Reading enthusiasts once used to dream about a world where children’s books received imaginative, energetic help from all quarters. In 1999 this dream seems to be coming true, with ground breaking schemes for bringing books and children together announced on an almost daily basis. Nicholas Tucker investigates.
Promoting the value of libraries for children
Launchpad, a library development agency, has just launched ‘Reaching Parents’, a £500,000 ground breaking partnership programme with three companies from the commercial sector designed to support families in developing children’s reading. There are three very different, exciting projects.
Lads and Dads
On May 29, a week after the Cup Final, football clubs and leisure centres will be invaded by librarians promoting two teams of eleven books each, one aimed at dads, the other at their lads. Leaflets, posters and counter-packs will shower on twelve pilot areas from Barnsley to Windsor, urging both sides to make reading part of their lives. Dads will be told about the role they can play in encouraging their sons to read. The lads’ books, all published by Random House who are backing the project, start young with Shirley Hughes’ Alfie’s Alphabet and contain only one football title, Tim Barnett’s Fantastic Football Phenomena. Dads get John King’s Football Factory; other titles include Catch 22 and Silence of the Lambs. Some older lads may want to try these too.
The Big Read
Two days later on May 31 and for a week afterwards, ASDA’s 223 stores are hosting The Big Read, aimed at parents as they shop. Special events will be held in every store, with local librarians running performance and story-telling events as well as advising on the book displays to be drawn from ASDA’s current stock of over one million titles. Story-telling sessions will also be led by ASDA staff, fresh from training sessions in one of twelve regional workshops run by the library service. The aim is to reach all of ASDA’s six million weekly shoppers. If the scheme works, it might not only persist in itself but also encourage other supermarkets to come forward with their own initiatives.
Ford’s Working Parents
Launchpad’s third scheme is to bring librarians into industry, in this case the Ford Dagenham Body Plant. Over six months workers during staggered meal breaks will be able to borrow books from a special area of the shop floor. Backed by The Library Association, The Society of Chief Librarians, and the Association of Senior Children’s and Education Librarians, there will be no shortage of expertise on any of these ventures. A grant from The National Year of Reading covers the extra costs.
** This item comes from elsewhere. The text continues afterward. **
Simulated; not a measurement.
{"material": "amorphous SiO₂/largely crystalline HfO₂ with an oxide layer of 75% Sn and 25% Ce", "family": "dipole layers between amorphous silica and largely crystalline hafnia", "design": {"dopant": "Sn", "codopant": "Ce", "share": 25}, "added_cations_1e14_per_cm2": {"Ce": 1.81, "Sn": 5.44}, "method": "Learned potentials made this structure. NEP89 quenched the two films, and PET-MAD relaxed them, and then, with every mass set to 25 u, melted the middle of the stack at 5000 K, held it at 3200 K for 4.5 ps, cooled it to 1400 K in 9 ps and then to 100 K, and relaxed it. r²SCAN at 500 eV (PAW, Γ point, dipole correction) then relaxed it for up to 12 steps, towards 0.12 eV/Å. Atoms tagged 0 stayed where the potentials put them, and those tagged 2 moved as one body. The undoped stacks' and crystalline oxides' values were calculated beforehand in the DFT code, with the same PAW files. A threshold shift is the vacuum step of a blank, which is the same stack with a layer of HfO₂, less this stack's.", "check_against_measurements": "This method missed its check: for six elements, differences between mean shifts were 0.32 V off, where 0.25 was allowed and predicting no change gives 0.44. That supports a large change's direction, and not its size. The other quantities are unchecked. No measured shift was compared for Ce. No measured shift was compared for Sn.", "limits": "There is no silicon channel, gate metal or fixed charge, and the layer was put at the interface by hand. The potentials have no explicit long-range electrostatics. PET-MAD's energies favour large dipoles more than r²SCAN's do, so it probably exaggerates differences between layers. The slab's free faces can set its gap. The melt's height is fixed by an assumed volume for each oxide, which the added thickness mostly repeats.", "note": "This is one small glass. Its step scatters from glass to glass by 0.6 to 1.2 V, depending on the layer, so only the mean of many is a prediction. A state's shares are as the DFT code divides it among the atoms, and another division would give other shares.", "zero_of_the_shifts": "The blank only adds HfO₂ to HfO₂, which should shift nothing, yet its vacuum step lies 0.26 ± 0.05 V from that of the stack with no layer, for an unknown cause. So the zero of these shifts is unsure by about that much, and those from the blank were mostly more negative than the measured ones. This layer's mean shift is negative from the blank and positive from the stack with no layer, so the calculation doesn't show which way it moves a threshold.", "threshold_shift_of_all_cells_V": {"mean": -0.17, "standard_error": 0.061, "cells": 120, "mean_from_the_stack_with_no_layer": 0.108}, "r2SCAN": {"vacuum_step_hafnia_less_silica_eV": -1.217, "slab_gap_eV": 1.771, "highest_filled_state_shares": {"Si": 0.0, "O": 0.9, "Hf": 0.02, "Sn": 0.0, "Ce": 0.07}, "lowest_empty_state_shares": {"Si": 0.0, "O": 0.03, "Hf": 0.0, "Sn": 0.0, "Ce": 0.96}, "threshold_shift_V": 0.256, "largest_force_left_eV_per_angstrom": 0.056, "dopants": {"Ce": {"effective_coordination_number": 3.98, "oxygen_bond_angstrom": 2.169, "share_of_its_oxygens_on_Si": 0.12, "share_of_its_oxygens_on_Hf": 0.62}, "Sn": {"effective_coordination_number": 4.43, "oxygen_bond_angstrom": 1.996, "share_of_its_oxygens_on_Si": 0.33, "share_of_its_oxygens_on_Hf": 0.54}}, "Si_O_Si_bridges": 42, "oxygens_on_one_Si": 12, "O_O_bonds": 0}, "structure_from_the_learned_potentials": {"cell_angstrom": [10.5, 10.5, 29.0], "elements": "Si O Si O O Si Si O Si O O O O Si O Si O O O O Si O Si O O Si Si Si O O O O Si O O Si O O O Si O O O Si O Si O O O O O O O Si Si O O O O O O O Si Si Si O Si O O Si O O Hf Hf Hf Hf Hf O O O Hf Hf O Hf Hf O O O O O O Hf O O O O O O Hf Hf O Hf O O O O O O Hf O O O Hf O Hf O Hf Hf O O O O O Hf O Hf O O O O O Hf Hf O Hf Hf O O O O O O O O O O O O Sn O O Sn Sn Sn Sn O O O O O Sn O O O Ce O Ce O", "tags": "111100101001000000000101111000010101001010100010101100110001111111110011222122222111221121121212111112121112121222121121221212121221122121112122111111111111111111111111", "positions_angstrom": [[7.194, 4.772, 9.045], [3.601, 4.365, 11.13], [9.585, 4.041, 11.117], [9.975, 8.84, 10.142], [0.617, 8.298, 5.704], [5.634, 7.336, 8.385], [5.196, 4.108, 11.174], [6.863, 6.361, 8.834], [9.664, 6.288, 16.049], [8.092, 10.269, 7.78], [0.619, 5.64, 5.84], [4.943, 7.862, 9.749], [3.835, 1.949, 5.214], [0.667, 4.243, 6.67], [4.625, 6.351, 7.559], [8.202, 0.136, 6.186], [4.425, 3.103, 7.455], [7.179, 9.641, 5.374], [0.771, 4.534, 8.268], [8.822, 2.155, 8.415], [4.677, 1.736, 8.294], [5.901, 4.018, 9.721], [8.435, 2.931, 7.048], [2.105, 9.204, 9.945], [5.098, 2.577, 11.9], [2.114, 4.94, 11.396], [3.929, 1.482, 11.253], [1.352, 7.004, 6.3], [7.817, 1.752, 6.063], [5.42, 7.312, 5.212], [9.778, 3.491, 6.348], [8.15, 7.222, 11.575], [3.579, 0.453, 5.857], [9.198, 4.754, 12.507], [2.006, 3.444, 6.237], [6.882, 6.624, 12.465], [9.753, 10.49, 5.706], [1.272, 7.04, 7.933], [7.414, 5.944, 13.874], [5.799, 8.831, 5.779], [6.037, 5.317, 11.859], [2.869, 7.014, 5.751], [4.529, 10.487, 11.369], [7.788, 0.97, 8.829], [6.238, 1.427, 8.618], [0.658, 9.84, 6.202], [8.493, 4.485, 9.974], [2.009, 0.063, 5.647], [0.196, 7.585, 12.404], [0.725, 9.852, 7.811], [8.194, 0.51, 10.341], [10.121, 6.368, 10.002], [3.978, 0.544, 7.435], [3.627, 3.347, 6.06], [9.717, 7.537, 11.107], [0.316, 0.727, 9.948], [5.976, 8.555, 7.372], [4.214, 4.76, 5.461], [7.401, 4.099, 7.571], [2.075, 5.21, 13.025], [8.514, 7.321, 16.466], [3.857, 1.875, 9.683], [8.319, 4.569, 13.86], [0.924, 5.976, 9.105], [9.637, 0.95, 11.054], [2.481, 1.631, 11.956], [0.676, 9.734, 9.434], [0.368, 7.082, 15.362], [4.566, 9.791, 5.296], [4.319, 6.324, 5.956], [10.199, 0.37, 12.469], [2.112, 6.114, 10.244], [6.822, 4.425, 22.256], [9.41, 2.672, 23.354], [4.159, 9.674, 23.347], [2.64, 4.467, 18.283], [9.412, 9.672, 23.352], [8.263, 0.925, 23.78], [5.413, 6.173, 21.771], [2.692, 6.174, 21.967], [1.576, 4.425, 22.258], [5.246, 6.21, 19.606], [3.897, 2.916, 17.951], [0.033, 2.656, 19.655], [9.409, 6.171, 23.354], [5.454, 4.428, 23.731], [9.154, 2.557, 17.723], [1.22, 2.827, 17.932], [0.203, 7.927, 23.72], [4.158, 0.782, 19.287], [4.727, 4.457, 14.824], [1.576, 7.925, 22.251], [4.093, 9.531, 16.879], [8.262, 4.425, 23.782], [5.31, 10.416, 14.161], [0.202, 4.42, 23.728], [1.422, 4.351, 20.049], [1.296, 0.932, 20.081], [4.719, 8.553, 14.325], [2.916, 7.898, 17.413], [4.13, 7.967, 19.172], [6.825, 7.92, 22.252], [4.051, 4.544, 19.822], [2.689, 2.677, 21.97], [6.713, 2.603, 18.415], [6.719, 6.226, 18.177], [6.531, 0.861, 20.182], [0.164, 2.667, 21.772], [5.115, 2.676, 19.616], [7.944, 6.171, 21.96], [6.548, 7.936, 20.113], [5.41, 2.683, 21.771], [6.826, 0.925, 22.252], [2.689, 9.676, 21.959], [0.194, 6.109, 19.615], [5.452, 0.926, 23.719], [7.87, 8.042, 18.22], [5.291, 9.635, 19.634], [8.263, 7.918, 23.78], [9.377, 4.375, 19.732], [7.938, 2.676, 21.966], [3.012, 7.928, 23.778], [9.252, 9.718, 18.437], [4.16, 2.676, 23.357], [7.115, 4.374, 16.463], [1.573, 0.924, 22.253], [1.153, 7.928, 20.199], [3.012, 0.923, 23.778], [5.705, 7.524, 15.673], [0.161, 9.676, 21.767], [5.453, 7.925, 23.723], [7.929, 0.926, 18.648], [7.812, 4.328, 18.392], [3.012, 4.428, 23.788], [4.161, 6.175, 23.356], [0.002, 3.405, 16.369], [5.412, 9.67, 21.764], [2.97, 7.679, 15.296], [1.724, 6.355, 18.242], [6.562, 4.48, 20.072], [0.168, 6.17, 21.773], [6.698, 9.761, 18.172], [0.203, 0.92, 23.726], [7.935, 9.672, 21.97], [9.139, 7.235, 19.408], [9.418, 4.89, 15.083], [9.361, 2.494, 11.343], [4.168, 5.865, 17.542], [0.45, 9.682, 19.532], [3.173, 8.192, 12.759], [5.231, 1.503, 16.317], [3.706, 8.762, 10.93], [1.294, 1.108, 13.495], [1.416, 8.02, 13.938], [2.81, 4.118, 14.527], [1.642, 9.942, 14.465], [0.35, 2.342, 14.777], [9.894, 5.31, 17.394], [0.74, 4.149, 10.995], [7.533, 3.184, 13.978], [5.702, 5.66, 16.176], [1.811, 4.481, 16.161], [9.181, 1.251, 20.053], [3.036, 2.137, 14.54], [5.659, 2.002, 14.467], [5.818, 7.778, 12.805], [3.293, 0.88, 17.171], [1.722, 9.446, 17.927]]}, "structure_after_r2SCAN": {"cell_angstrom": [10.5, 10.5, 29.0], "elements": "Si O Si O O Si Si O Si O O O O Si O Si O O O O Si O Si O O Si Si Si O O O O Si O O Si O O O Si O O O Si O Si O O O O O O O Si Si O O O O O O O Si Si Si O Si O O Si O O Hf Hf Hf Hf Hf O O O Hf Hf O Hf Hf O O O O O O Hf O O O O O O Hf Hf O Hf O O O O O O Hf O O O Hf O Hf O Hf Hf O O O O O Hf O Hf O O O O O Hf Hf O Hf Hf O O O O O O O O O O O O Sn O O Sn Sn Sn Sn O O O O O Sn O O O Ce O Ce O", "tags": "111100101001000000000101111000010101001010100010101100110001111111110011222122222111221121121212111112121112121222121121221212121221122121112122111111111111111111111111", "positions_angstrom": [[7.196, 4.778, 9.021], [3.594, 4.385, 11.044], [9.614, 4.064, 11.024], [9.979, 8.874, 10.089], [0.617, 8.298, 5.704], [5.634, 7.336, 8.385], [5.189, 4.176, 11.109], [6.863, 6.361, 8.834], [9.687, 6.433, 15.82], [8.092, 10.269, 7.78], [0.619, 5.64, 5.84], [4.965, 7.87, 9.74], [3.835, 1.949, 5.214], [0.667, 4.243, 6.67], [4.625, 6.351, 7.559], [8.202, 0.136, 6.186], [4.425, 3.103, 7.455], [7.179, 9.641, 5.374], [0.771, 4.534, 8.268], [8.822, 2.155, 8.415], [4.677, 1.736, 8.294], [5.916, 4.008, 9.686], [8.435, 2.931, 7.048], [2.118, 9.282, 9.94], [5.11, 2.65, 11.857], [2.116, 4.967, 11.307], [3.956, 1.544, 11.208], [1.352, 7.004, 6.3], [7.817, 1.752, 6.063], [5.42, 7.312, 5.212], [9.778, 3.491, 6.348], [8.1, 7.327, 11.456], [3.579, 0.453, 5.857], [9.222, 4.916, 12.326], [2.006, 3.444, 6.237], [6.815, 6.761, 12.329], [9.753, 10.49, 5.706], [1.272, 7.04, 7.933], [7.371, 6.039, 13.714], [5.799, 8.831, 5.779], [5.985, 5.438, 11.735], [2.869, 7.014, 5.751], [4.577, 10.562, 11.268], [7.788, 0.97, 8.829], [6.238, 1.427, 8.618], [0.658, 9.84, 6.202], [8.521, 4.463, 9.886], [2.009, 0.063, 5.647], [0.143, 7.604, 12.336], [0.725, 9.852, 7.811], [8.186, 0.539, 10.348], [10.091, 6.385, 9.95], [3.978, 0.544, 7.435], [3.627, 3.347, 6.06], [9.681, 7.57, 11.029], [0.308, 0.775, 9.916], [5.976, 8.555, 7.372], [4.214, 4.76, 5.461], [7.401, 4.099, 7.571], [2.074, 5.275, 12.916], [8.482, 7.426, 16.122], [3.837, 1.937, 9.653], [8.345, 4.716, 13.668], [0.906, 5.982, 9.081], [9.633, 0.985, 11.025], [2.515, 1.71, 11.914], [0.683, 9.776, 9.42], [0.429, 7.28, 15.292], [4.566, 9.791, 5.296], [4.319, 6.324, 5.956], [10.194, 0.349, 12.413], [2.097, 6.165, 10.203], [6.757, 4.551, 21.857], [9.344, 2.798, 22.956], [4.094, 9.8, 22.948], [2.605, 4.567, 17.949], [9.346, 9.798, 22.953], [8.197, 1.052, 23.381], [5.348, 6.299, 21.373], [2.626, 6.3, 21.568], [1.51, 4.551, 21.86], [5.195, 6.313, 19.218], [3.872, 3.04, 17.551], [-0.026, 2.76, 19.284], [9.343, 6.297, 22.955], [5.388, 4.554, 23.332], [9.116, 2.674, 17.359], [1.187, 2.926, 17.59], [0.137, 8.053, 23.322], [4.114, 0.878, 18.852], [4.791, 4.527, 14.527], [1.51, 8.051, 21.852], [4.018, 9.594, 16.291], [8.196, 4.551, 23.384], [5.352, 10.579, 13.915], [0.137, 4.546, 23.33], [1.359, 4.468, 19.67], [1.252, 1.054, 19.692], [4.672, 8.74, 14.252], [2.834, 7.992, 17.092], [4.099, 8.111, 18.755], [6.759, 8.046, 21.854], [4.004, 4.638, 19.478], [2.623, 2.803, 21.572], [6.692, 2.754, 18.069], [6.694, 6.329, 17.811], [6.473, 0.985, 19.782], [0.099, 2.793, 21.374], [5.067, 2.779, 19.22], [7.878, 6.297, 21.562], [6.496, 8.058, 19.708], [5.344, 2.809, 21.372], [6.76, 1.051, 21.854], [2.623, 9.802, 21.56], [0.134, 6.228, 19.241], [5.386, 1.052, 23.321], [7.809, 8.175, 17.849], [5.258, 9.759, 19.262], [8.197, 8.044, 23.381], [9.317, 4.47, 19.411], [7.872, 2.803, 21.567], [2.947, 8.055, 23.379], [9.208, 9.83, 18.029], [4.094, 2.802, 22.958], [7.169, 4.498, 16.101], [1.508, 1.051, 21.854], [1.099, 8.066, 19.789], [2.947, 1.049, 23.379], [5.767, 7.676, 15.467], [0.096, 9.802, 21.368], [5.388, 8.051, 23.325], [7.876, 1.047, 18.252], [7.79, 4.466, 18.064], [2.946, 4.554, 23.389], [4.095, 6.301, 22.958], [-0.024, 3.53, 16.064], [5.346, 9.797, 21.365], [3.0, 7.587, 15.044], [1.717, 6.458, 17.914], [6.504, 4.63, 19.692], [0.102, 6.296, 21.375], [6.644, 9.89, 17.778], [0.137, 1.046, 23.328], [7.87, 9.798, 21.572], [9.081, 7.35, 19.018], [9.497, 5.077, 14.819], [9.395, 2.53, 11.36], [4.176, 5.938, 17.208], [0.398, 9.822, 19.139], [3.166, 8.294, 12.637], [5.336, 1.538, 16.104], [3.755, 8.842, 10.86], [1.295, 1.122, 13.371], [1.45, 8.042, 13.764], [2.882, 4.155, 14.344], [1.72, 9.969, 14.314], [0.34, 2.412, 14.528], [9.888, 5.44, 17.145], [0.766, 4.149, 10.901], [7.676, 3.274, 13.75], [5.738, 5.784, 15.849], [1.787, 4.612, 15.87], [9.132, 1.332, 19.658], [3.042, 2.173, 14.503], [5.829, 2.089, 14.275], [5.76, 7.913, 12.674], [3.283, 0.999, 16.731], [1.708, 9.598, 17.562]]}, "run_times": ["melt and quench of 2 cells with the learned potential PET-MAD, 64 runs (168 atoms): 2,030 to 7,468 s each on 4 vCPUs (AMD EPYC, Intel Xeon).", "r²SCAN relaxation, 128 runs (168 atoms): 374 to 7,427 s each on 16 vCPUs (AMD EPYC, Intel Xeon).", "HSE06 single point, 3 runs (168 atoms): 549 to 1,929 s each on 16 vCPUs (AMD EPYC, Intel Xeon)."]}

Will it all work? Could an over-promotion of reading, both here and in government-inspired propaganda elsewhere, prove as great a turn-off as the previous years of public indifference about children’s books? Only the most dedicated Jeremiah would want to start crying woe at this stage, but even so there are some areas of concern. Might there be a tendency to push children’s books mostly covering the younger end of the age-range, so avoiding controversial titles such as Melvin Burgess’s Junk? What about the delicate situation, still hardly admitted in many reading circles, of older children who often seem to prefer outspoken adult works by authors from Irving Welsh to J.G. Ballard? At a time when the very existence of childhood itself is being questioned, in terms of whether many modern children are still happy to live in a cultural ghetto marked out for them by adults, the very concept of a children’s book is no longer as simple as it once might have appeared. For younger children, however, Launchpad can only be good news. Other regular shoppers at ASDA could surely benefit too from this jolly break in routine, whether they have any children or not.
Nicholas Tucker is a lecturer in Psychology at Sussex University.